FAIRBANKS (AP) -- Permits have been issued for the True North gold mine project, clearing the way to start construction of the project 30 miles north of Fairbanks.
The U.S. Army Corps of Engineers permits issued Wednesday go into effect immediately.
The permits were the last government approval that Fairbanks Gold Mining Inc. needed.
''We're very pleased for the company and for the community,'' Tom Irwin, general manager of Fairbanks Gold Mining, told the Fairbanks Daily News-Miner.
The first True North ore should be available to process by the end of March, according to a statement from the Toronto-based Kinross Gold Corp., parent company of Fairbanks Gold. True North will be in full production by the end of June, the statement said.
Fairbanks Gold wants to mine 180,000 ounces of gold a year over three years at True North. The mine will cost $25 million to construct and will employ 110 people.

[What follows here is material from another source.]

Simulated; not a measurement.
{"formula": "La2ONAt", "space_group": "C2/m", "property": "relaxed structure and formation energy", "method": {"name": "r²SCAN+rVV10", "program": "our DFT code", "known_error": "On compounds with a large volume per atom in our tests, it missed measured formation enthalpies by 0.06 eV per atom and volumes by 1.7% on average."}, "notes": ["A learned potential took the relaxation's first steps, and DFT finished it. No distortion of lower symmetry was looked for, except any that an order of spins or orbitals brings, so the crystal may be unstable against one.", "The values with spin–orbit coupling rest on a further run, with no atom moved. All the others leave it out. In our tests on six compounds, our DFT code and VASP differed by 0.01 eV per atom on average in the coupling's effect on the formation energy.", "The hull is built from a list of measured and predicted phases of these elements, in the same method. Most of those were relaxed by a learned potential and then loosely by DFT, which in a few left the potential's cell as it was.", "A label such as La1 counts that element's sites, in the structure's order.", "Our list of phases has no other structure of this formula, so none was compared.", "Nearly all the compounds of At from which the hull is built are copies of like elements' compounds, so a missing competing phase is likelier than usual.", "Spin–orbit coupling, left out unless a result names it, is strong in At. In our r²SCAN tests it raised four astatides' formation energies by 0.2 eV per At atom, lowered KAtF₄'s by as much, and narrowed the astatides' gaps by up to 0.9 eV.", "Astatine has no stable isotope, so this crystal is radioactive.", "The gap in r²SCAN+rVV10 is typically 20 to 30% too narrow, by our tests."], "values": {"formation_energy_eV_per_atom": -2.435, "energy_above_hull_meV_per_atom": 0, "band_gap_eV": 2.51, "gap_is_direct": false, "least_direct_gap_eV": 2.64, "density_g_per_cm3": 6.95, "volume_Å3_per_atom": 24.73, "magnetic_order": "none", "formation_energy_with_spin_orbit_eV_per_atom": -2.392, "band_gap_with_spin_orbit_eV": 2.51, "least_direct_gap_with_spin_orbit_eV": 2.64, "dimensions_of_bonding": 3, "is_polar": false, "nearest_neighbours_Å": {"La–O": 2.31, "La–N": 2.36, "La–At": 3.66}, "neighbours": {"La1": "1 O at 2.31 Å, 2 N at 2.36 Å, 2 La at 3.66 Å and 5 At (1 at 3.73, 2 at 3.75 and 2 at 3.79 Å) [LaON₂At₅ square antiprism]", "La2": "3 O (2 at 2.37 and 1 at 2.53 Å), 2 N at 2.45 Å, 2 At at 3.66 Å and 3 La (2 at 3.66 and 1 at 3.69 Å)", "O": "4 La (1 at 2.31, 2 at 2.37 and 1 at 2.53 Å)", "N": "4 La (2 at 2.36 and 2 at 2.45 Å)", "At": "7 La at 3.66 to 3.79 Å"}, "lowest_mixture_of_other_formulas": [{"formula": "LaOAt", "space_group": "P4/nmm", "share_of_atoms": 0.6, "formation_energy_eV_per_atom": -2.97, "structure_is_by_analogy": true}, {"formula": "LaN", "space_group": "I4mm", "share_of_atoms": 0.4, "formation_energy_eV_per_atom": -1.593, "structure_is_from": "our own calculations"}], "energy_above_that_mixture_meV_per_atom": -16}, "structure": {"cell": {"a": 13.372, "b": 4.116, "c": 10.217, "beta": 118.44}, "sites": [["La", "4i", 0.0214, 0, 0.2781], ["La", "4i", 0.3482, 0, 0.9507], ["O", "4i", 0.1531, 0, 0.9344], ["N", "4i", 0.4659, 0, 0.8258], ["At", "4i", 0.3282, 0, 0.3752]], "relaxed_in": "r²SCAN+rVV10", "before_relaxation": {"source": "a guess, made by putting other elements into another crystal's structure, with its cell estimated from like compounds, by learned potentials and a fit to DFT's volumes", "space_group": "C2/m", "cell": {"a": 13.412, "b": 4.124, "c": 10.365, "beta": 117.74}, "sites": [["La", "4i", 0.0171, 0, 0.2721], ["La", "4i", 0.348, 0, 0.9488], ["O", "4i", 0.1542, 0, 0.9384], ["N", "4i", 0.4693, 0, 0.8301], ["At", "4i", 0.327, 0, 0.378]]}}, "notes_on_the_results": {"notes": ["Through its 1 O and 2 N, La1 shares edges with 2 La, and corners with 5 La (La–N/O–La 116 to 128°). Through its 3 O and 2 N, La2 shares edges with 5 La, and corners with 5 La (La–N/O–La 116 to 128°). That count leaves out At.", "The formation energy is relative to double hcp La, O₂ molecules, N₂ molecules and solid At₂ (a calculated form, as the solid has never been made).", "The LaN in the mixture lies 10 meV per atom below a measured form, which is in space group Fm-3m (COD 1537959).", "The relaxed crystal is itself among the listed phases, one built by analogy with a form of La₂ONI.", "No moments survive from a start with parallel spins.", "The band gap is indirect, from a point near k = (0, 0.52, 0) to Γ. The least direct gap lies at a point near k = (0, 0.5, 0). Here k is in the reciprocal axes of the conventional cell."]}, "run_times": {"relaxation_and_ground_state": ["The learned potential PET-MAD, first guess at the structure, which DFT may not use (10 atoms): 11 s on 4 vCPUs (Intel Xeon).", "Our DFT code, r²SCAN+rVV10 single point, 3 runs (10 atoms): from 24 s (30 k-points) to 75 s (36 k-points, spin-polarised) on 4 vCPUs (Intel Xeon), summing to 2.6 min.", "Our DFT code, r²SCAN+rVV10 relaxation (10 atoms, 36 k-points, 12 steps): 48 s on 16 vCPUs (Intel Xeon).", "Our DFT code, r²SCAN+rVV10 single point with band energies (10 atoms, 36 k-points, bands at 84 k-points): 23 s on 16 vCPUs (Intel Xeon).", "Our DFT code, r²SCAN+rVV10 single point with band energies (10 atoms, 36 k-points, bands at 25 k-points): 39 s on 4 vCPUs (Intel Xeon).", "Our DFT code, r²SCAN+rVV10+SOC single point with band energies (10 atoms, 30 k-points, bands at 12 k-points): 49 s on 16 vCPUs (Intel Xeon).", "Together these used 46 vCPU-minutes."]}}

Fairbanks Gold plans to build a $1 million underpass of the Steese Highway to be used by ore trucks and mine employees.
Don Kohler, the Corps' chief of the North Section Regulatory Branch, said the Corps of Engineers issued the permits with five conditions:
-- Fairbanks Gold must use appropriate silt fences or hay bales in road con-struction to control erosion and runoff.

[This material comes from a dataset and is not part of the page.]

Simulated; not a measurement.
{"formula": "Ag2CdSiSe4", "space_group": "I-42m", "property": "Seebeck coefficient against doping and temperature", "of": {"carriers": "holes"}, "method": {"name": "Boltzmann equation at a constant relaxation time, on HSE06's bands with spin–orbit coupling, as our own script fitted them to its levels and r²SCAN's", "program": "The DFT code and BoltzTraP2 26.3.1", "known_error": "In our tests on 16 doped crystals with gaps under 1 eV in r²SCAN, it missed 66 measured coefficients by 20 μV/K in the median, and nine in ten by under 70."}, "notes": ["BoltzTraP2 interpolated the bands from 161 k-points that symmetry leaves distinct, and misses further points near the edges by about 1 meV.", "Each mass is that of one parabolic band with as many holes and the same conductivity or Seebeck coefficient.", "The values without an axis are for grains of all orientations side by side.", "While one sign of carrier conducts, the coefficient depends on how the relaxation time changes with energy, and not on its length. The second set of values has scattering in proportion to the density of states, which in doped crystals missed measurements by more, nearly always falling short, and sometimes had the wrong sign.", "The highest power factor is sought among the dopings of 10¹⁷ to 10²¹ per cm³ that give the coefficient the carriers' own sign, and leave the Fermi level within 0.5 eV of the gap.", "Doping only moves the Fermi level in the static crystal's bands, which is crude at 10²¹ per cm³. Phonon drag and polarons are left out, and whether the crystal can be so doped or so heated isn't calculated.", "The remaining notes are on the crystal's structure and ground state.", "r²SCAN+rVV10 puts Cu's and Ag's filled d levels too high, so such a compound's gap is typically 0.6 to 1.1 eV too narrow, and can close."], "caution": "Some of these results are doubtful; see the notes after them.", "structure": {"cell": {"a": 5.801, "c": 12.022}, "sites": [["Ag", "4d", 0, 0.5, 0.25], ["Cd", "2a", 0, 0, 0], ["Si", "2b", 0, 0, 0.5], ["Se", "8i", 0.2217, 0.2217, 0.3846]], "relaxed_in": "r²SCAN+rVV10", "starting_structure": "a calculated one, made by putting other elements into a structure from the Materials Project or the Crystallography Open Database and relaxing it with the learned potential PET-OMat"}, "values": {"net_doping_per_cm3": [1e+18, 1e+19, 1e+20, 1e+21], "seebeck_coefficient_microvolt_per_K": {"300 K": [590, 393, 201, 62], "600 K": [679, 481, 286, 117], "900 K": [732, 535, 338, 155]}, "seebeck_coefficient_with_scattering_by_density_of_states_microvolt_per_K": {"300 K": [520, 326, 155, 20], "600 K": [619, 421, 228, 58], "900 K": [631, 472, 277, 96]}, "seebeck_coefficient_by_axis_microvolt_per_K": {"a": {"300 K": [587, 390, 197, 58], "600 K": [673, 475, 280, 111], "900 K": [724, 527, 330, 147]}, "c": {"300 K": [630, 434, 247, 82], "600 K": [729, 531, 334, 152], "900 K": [779, 583, 385, 195]}}, "conductivity_over_relaxation_time_1e18_per_ohm_m_s": {"300 K": [0.033, 0.32, 3.1, 25], "600 K": [0.028, 0.28, 2.7, 23], "900 K": [0.024, 0.23, 2.3, 20]}, "conductivity_over_relaxation_time_by_axis_1e18_per_ohm_m_s": {"a": {"300 K": [0.045, 0.45, 4.3, 33], "600 K": [0.037, 0.37, 3.6, 29], "900 K": [0.03, 0.3, 3.0, 25]}, "c": {"300 K": [0.0074, 0.074, 0.77, 11], "600 K": [0.0093, 0.093, 0.95, 11], "900 K": [0.0099, 0.099, 1.0, 10]}}, "undoped_seebeck_coefficient_microvolt_per_K": {"900 K": -560}, "undoped_seebeck_coefficient_with_scattering_by_density_of_states_microvolt_per_K": {"900 K": -749}, "undoped_seebeck_coefficient_by_axis_microvolt_per_K": {"a": {"900 K": -512}, "c": {"900 K": -684}}, "undoped_conductivity_over_relaxation_time_1e18_per_ohm_m_s": {"900 K": 0.0014}, "undoped_conductivity_over_relaxation_time_by_axis_1e18_per_ohm_m_s": {"a": {"900 K": 0.0015}, "c": {"900 K": 0.0012}}, "undoped_carriers_of_each_sign_per_cm3": {"900 K": 7600000000000000.0}, "fermi_level_below_the_valence_band_top_eV": {"300 K": [-0.11, -0.05, 0.02, 0.16], "600 K": [-0.28, -0.16, -0.04, 0.13], "900 K": [-0.48, -0.3, -0.12, 0.1]}, "conductivity_mass_in_electron_masses": {"300 K": [0.87, 0.87, 0.9, 1.1], "600 K": [1.0, 1.0, 1.0, 1.2], "900 K": [1.2, 1.2, 1.2, 1.4]}, "seebeck_mass_in_electron_masses": {"300 K": [2.1, 2.1, 2.1, 2.1], "600 K": [2.1, 2.1, 2.1, 2.2], "900 K": [2.1, 2.1, 2.1, 2.1]}, "highest_power_factor_over_relaxation_time_1e10_W_per_m_K2_s": {"300 K": 13, "600 K": 33, "900 K": 49}, "doping_at_that_power_factor_per_cm3": {"300 K": 2e+20, "600 K": 6e+20, "900 K": 9e+20}, "seebeck_coefficient_at_that_power_factor_microvolt_per_K": {"300 K": 152, "600 K": 151, "900 K": 166}, "gap_of_these_bands_eV": 1.4}, "ground_state": {"method": "r²SCAN+rVV10", "program": "dft", "energy_above_hull_meV_per_atom": 30, "magnetic_order": "none"}, "notes_on_the_results": {"notes": ["The bands are r²SCAN's, corrected by a fit to HSE06's own levels at 36 k-points. Near the edges the fit misses a point that is left out of it by about 3 meV, on average.", "The bands have a gap of 1.40 eV, against a gap of 0.82 eV in r²SCAN with spin–orbit coupling.", "Within 0.3 eV of their top, the valence bands have maxima at Γ (one valley), at the zone-boundary point k = (0.5, 0.5, 0) (one valley, 0.01 eV lower) and at Γ (one valley, 0.11 eV lower). Here k is in the reciprocal axes of the conventional cell. Valleys with a barrier of under 15 meV between them count as one.", "At 900 K and light doping, the undoped crystal's own electrons and holes shrink the second set's values, which then hang on the gap.", "The undoped values hang on the gap, and the coefficient above all on the assumption that electrons and holes have the same relaxation time. At 900 K they hold only for a perfect crystal, since a real one's defects can outnumber so few carriers. At 900 K the coefficient can be tens of μV/K off, since the sums count no state over 18 kT from the Fermi level. At 300 and 600 K the gap is too wide for the sums to give them."]}, "run_times": {"this_property": ["r²SCAN single point, 2 runs (8 atoms): 7 s (75 k-points) and 10 s (200 k-points) on 4 vCPUs (Intel Xeon).", "r²SCAN single point with band energies, 2 runs (8 atoms, 147 k-points): 10 s (bands at 7 k-points) and 22 s (bands at 71 k-points) on 4 vCPUs (Intel Xeon).", "r²SCAN+SOC single point with band energies, 5 runs (8 atoms, 5×5×5 k-mesh): from 28 s (bands at 12 k-points) to 1.9 min (bands at 100 k-points) on 16 vCPUs (Intel Xeon), summing to 4.6 min.", "r²SCAN+SOC single point with band energies (8 atoms, 5×5×5 k-mesh, bands at 2 k-points): 53 s on 4 vCPUs (Intel Xeon).", "Gaussian-process model of a hybrid's correction to the bands, 3 runs: 1 to 3 s each on 4 vCPUs (AMD EPYC), summing to 6 s.", "HSE06+SOC single point with band energies, 2 runs (8 atoms, 16 k-points, light settings): 6.6 min (bands at 13 k-points) and 16 min (bands at 18 k-points) on 16 vCPUs (Intel Xeon).", "BoltzTraP2, band interpolation and Boltzmann transport (8 atoms, 8 bands, 161 irreducible k-points): 14 s on 4 vCPUs (AMD EPYC).", "BoltzTraP2, band interpolation and search for valleys (8 atoms, 8 bands, 161 irreducible k-points): 12 s on 4 vCPUs (AMD EPYC).", "Together these used 7.4 vCPU-hours."]}}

-- All drainage or diversion ditches that are not filled with large rocks must be stabilized and seeded within two years.

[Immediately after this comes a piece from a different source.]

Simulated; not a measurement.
{"formula": "MnAl", "space_group": "I4_1/amd", "property": "optical response and colour of a metal", "method": {"name": "r²SCAN", "program": "dft", "known_error": "In our tests on 21 metals, its reflectance near 633 nm missed the measured one by 4 percentage points in the median, but by 19 to 28 in copper, TiN and AuAl₂, and in an earlier test by 38 in VN."}, "notes": ["The spectrum is that of independent particles, without local fields or spin–orbit coupling. The free electrons' damping isn't calculated, but taken as 0.1 eV. The transitions between bands are smeared by 0.1 eV, and their lifetimes, which would smooth peaks and dips, are left out.", "A reflectance is a flat surface's at normal incidence, and the colour is that of its mirror reflection in daylight. They and ε are means over polarisations. The film is free-standing and has that mean ε, and the sunlight is AM1.5G. The sphere is far smaller than the wavelength, and a value for a range is a mean over photon energy.", "These are the figures of the magnetic order that is given, and can change much with that order. The plasma energy and colour can be far off if the moments are false.", "The lowest plasmon is taken as the first energy at which ε₁ rises through zero with an ε₂ under 2, or under 5 if that zero is sharp. The strongest peak of energy loss can lie far higher. Over 8 eV ε₁ often grazes zero, so the plasmon can be many eV wide, and another zero could have counted. Its energy hasn't been tested against measurement.", "The remaining notes are on the crystal's structure and ground state.", "r²SCAN can give a metal moments that are too large, or that the real one lacks, and can choose the wrong order.", "r²SCAN's large moments on Mn made several metals' volumes over 5% too large in our tests."], "caution": "The crystal's structure or ground state is in some doubt; see the notes after the results.", "values": {"unscreened_plasma_energy_of_free_electrons_eV": 4.63, "least_unscreened_plasma_energy_over_polarisations_eV": 3.48, "polarisation_of_plasmon_and_onset": "across c", "lowest_plasmon_eV": 17.49, "interband_onset_eV": null, "reflectance_percent": {"450 nm": 49, "550 nm": 51, "633 nm": 55, "650 nm": 56}, "permittivity_at_633_nm": {"ε1": -3.0, "ε2": 18}, "interband_ε2": {"0.5 eV": 31, "0.75 eV": 32, "1 eV": 30, "1.25 eV": 27, "1.5 eV": 23, "2 eV": 17, "3 eV": 13, "5 eV": 8.4}, "plasmonic_quality_−ε1/ε2_at_633_nm": 0.16, "colour_CIELAB": {"L*": 77, "a*": 2, "b*": 3, "C*": 4}, "sunlight_absorbed_by_an_opaque_piece_percent": 43, "daylight_through_a_10_nm_film_percent": 28, "width_of_hyperbolic_range_eV": 0.0, "absorption_of_a_small_sphere_in_water_um2_per_um3": {"400 to 700 nm": 17, "700 to 1350 nm": 5.5}, "mean_interband_ε2_from_800_to_2500_nm": 29}, "structure": {"origin_choice": 2, "cell": {"a": 3.673, "c": 8.257}, "sites": [["Mn", "4a", 0, 0.75, 0.125], ["Al", "4b", 0, 0.25, 0.375]], "relaxed_in": "r²SCAN", "starting_structure": "a calculated one from the Alexandria database"}, "ground_state": {"method": "r²SCAN", "program": "dft", "energy_above_hull_meV_per_atom": 37, "magnetic_order": "ferromagnetic"}, "notes_on_the_results": {"notes": ["The free electrons' plasma energy is 4.63 eV (5.1 across c and 3.5 along c). The plasmon is given for light polarised across c, where the crystal conducts best. That polarisation's ε₁ first rises through zero at 2.14 eV, but with an ε₂ of 16 that is too damped to count as a plasmon. The lowest zero that is sharp, or has little loss, is the plasmon at 17.49 eV.", "Up to 8 eV, the mean ε₂ of the transitions between bands has a local peak of 13 at 6.3 eV. For light polarised across c, the ε₂ of the transitions between bands is already over 1 at 0.3 eV, the lowest energy that is looked at, so no onset is given. A clear window, in which it stays under 1 just above the plasmon, is looked for only where the plasmon lies under 5 eV.", "At 633 nm, depending on the polarisation, it reflects 53% across c and 60% along c, a contrast of 6 points by the unrounded values.", "The absorption of a small sphere of it in water has no strong, clear peak between 0.5 and 5 eV, but rises to 47 μm² per μm³ by 5 eV. The sphere's plasmon needs ε₁ near −3.5 and a small ε₂.", "From 0.54 eV to 1.56 eV, ε₁ is negative for one polarisation and positive for another, and that is the widest of several such stretches. But to count as hyperbolic it has to be larger in size than ε₂ in both, and no such range is 0.05 eV wide. Within that stretch it comes nearest at 0.75 eV, where ε is −27 + 39i across c and 17 + 33i along c.", "The remaining notes are on the crystal's structure and ground state.", "The crystal lies 37 meV per atom above another structure of this formula, one from the Materials Project in space group P4/mmm."]}, "run_times": {"this_property": ["r²SCAN single point with independent-particle optics (4 atoms, 3,888 k-points, 972-point k-mesh for the optics, 50 bands, k·p interpolation between the k-points, spin-polarised): 89 s on 4 vCPUs (Intel Xeon)."]}}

-- The section of the new access road that falls near the Cleary Summit and Skiland subdivision must be paved or chip-sealed for dust control.
-- The road sub-grade in areas of thaw or permafrost must be replaced to the depth of four feet with coarse, 2-inch or larger rock and a fabric to insulate the road.
-- Silt fences must be used in areas in thawed permafrost areas to minimize runoff.
Opponents of the mine could not be reached late Wednesday. In the past, True North area residents, the Northern Alaska Environmental Center and Neighbor-hood Mine Watch have objected to the project. They have said operations will disrupt businesses and interfere with daily living since 60-ton ore trucks will pass by four minutes apart, 24 hours a day, and lights will be in use.
Those issues are addressed in the state's permits, said Bob Loeffler, director of the Department of Natural Resources' Division of Mining, Land and Water.
The truck and mine noise levels are to be kept in check and will be monitored by a third party, Loeffler said.
A person indoors should only hear noise equal to a whisper or the hum of a quiet refrigerator, he said. Maximum outdoor noise would be equal to typical conversational levels or a car driving by at 35 to 40 miles an hour at a distance of 200 feet, he said.
Opponents met earlier this week to discuss options that may include appealing to Superior Court. Under state law they have until Feb. 19 to appeal.